Compute average watts:

average watts = joules / seconds = 56.58 / 30 = 1.89 W

That is the package power for the whole 30-second window, including all process activity on the machine. The per-process number is rarely what you want; the package-level number is what your battery, cooling fan, and electricity bill see.

Typical numbers

  • Idle (trimmed Linux install): 2-8 W. A Ryzen 9 mobile on Arch Linux with no background work reports 1.89 W in one of this book’s draft sessions — exceptional but real. The cores are spending most of the window in deep C-states.
  • Sequential power_loop: idle + 5-10 W. Bandwidth-bound: memory controller and SIMD units are working hard but the CPU also drops clocks during the prefetcher’s brief refills. High utilisation but not thermally maxed.
  • Random power_loop: idle + 10-25 W. Memory subsystem is working similarly hard, but now CPU stalls on every access cannot be filled by the prefetcher. Stalls do not save power if the rest of the chip stays active — clocks remain elevated while waiting for lines.

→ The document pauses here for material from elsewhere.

First-principles data

[Co(HO₂)(H₂O)₅]²⁺ dissolved in water, octahedral, quintet, ligand bound by 1 O, protonated at O; ligand, in any protonation state: peroxide / B3LYP-D4/C-PCM with 12 explicit outer waters (remark: a ligand is largely a radical, so the oxidation state is only formal) / mean cobalt–ligand oxygen bond length 2.216 angstrom / average Co–OH₂ bond length 2.113 angstrom / H-bond count with outer waters (solute as donor) 10 / total number of HBs accepted from the outer solvating waters 1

For perspective, the chip’s cTDP is 35-54 W. That is the sustained envelope under heavy load, not a soft cap; bursts can briefly exceed it.

The lesson

Sequential vs random over the same data, the same size, the same arithmetic:

  • ~300× difference in time per element (0.15 ns vs ~50 ns)
  • ~2-3× difference in instantaneous watts
  • ~600-1000× difference in joules per element processed

Notice that the energy ratio is the product of the time ratio and the power ratio. Energy is power × time; when a layout choice slows things down and draws more watts, the two effects compound multiplicatively. A workload that is 300× slower and 3× more power-hungry is 900× more energy-expensive — not 303×. Slow workloads pay twice: once in elapsed seconds, once in watts per second.

Layout-aware programming is power-aware programming. The bandwidth-bound path keeps the chip cool and fast; the latency-bound path keeps it hot and slow. Two paths, one chip, one decision: where does the data sit?

Exercise 10 — Joules per access

10⁷ sequential u64 reads: each line carries 8 elements, so 1.25 × 10⁶ line loads. Most are served from the prefetcher’s pipeline (effectively L1-priced after the first miss in a stream), so use ~0.5 nJ per element on average. Total: 10⁷ × 0.5 nJ = 5 mJ.

10⁷ random u64 reads: every access is a fresh L3-or-RAM miss. Use ~30 nJ per element. Total: 10⁷ × 30 nJ = 300 mJ.

Ratio: 60×.

As a fraction of a 50 Wh battery (50 × 3600 = 180,000 J):

  • Sequential: 5 × 10⁻³ J / 180,000 J ≈ 2.8 × 10⁻⁸ of a charge — negligible per run.
  • Random: 300 × 10⁻³ J / 180,000 J ≈ 1.7 × 10⁻⁶ of a charge — still small per run.

The absolute numbers are tiny; the ratio is what scales. Run that loop ten million times a day across a fleet of devices and the choice of layout becomes the difference between a noticeable cooling-fan hum and a silent machine — and, at data-centre scale, a measurable line item on the electricity bill.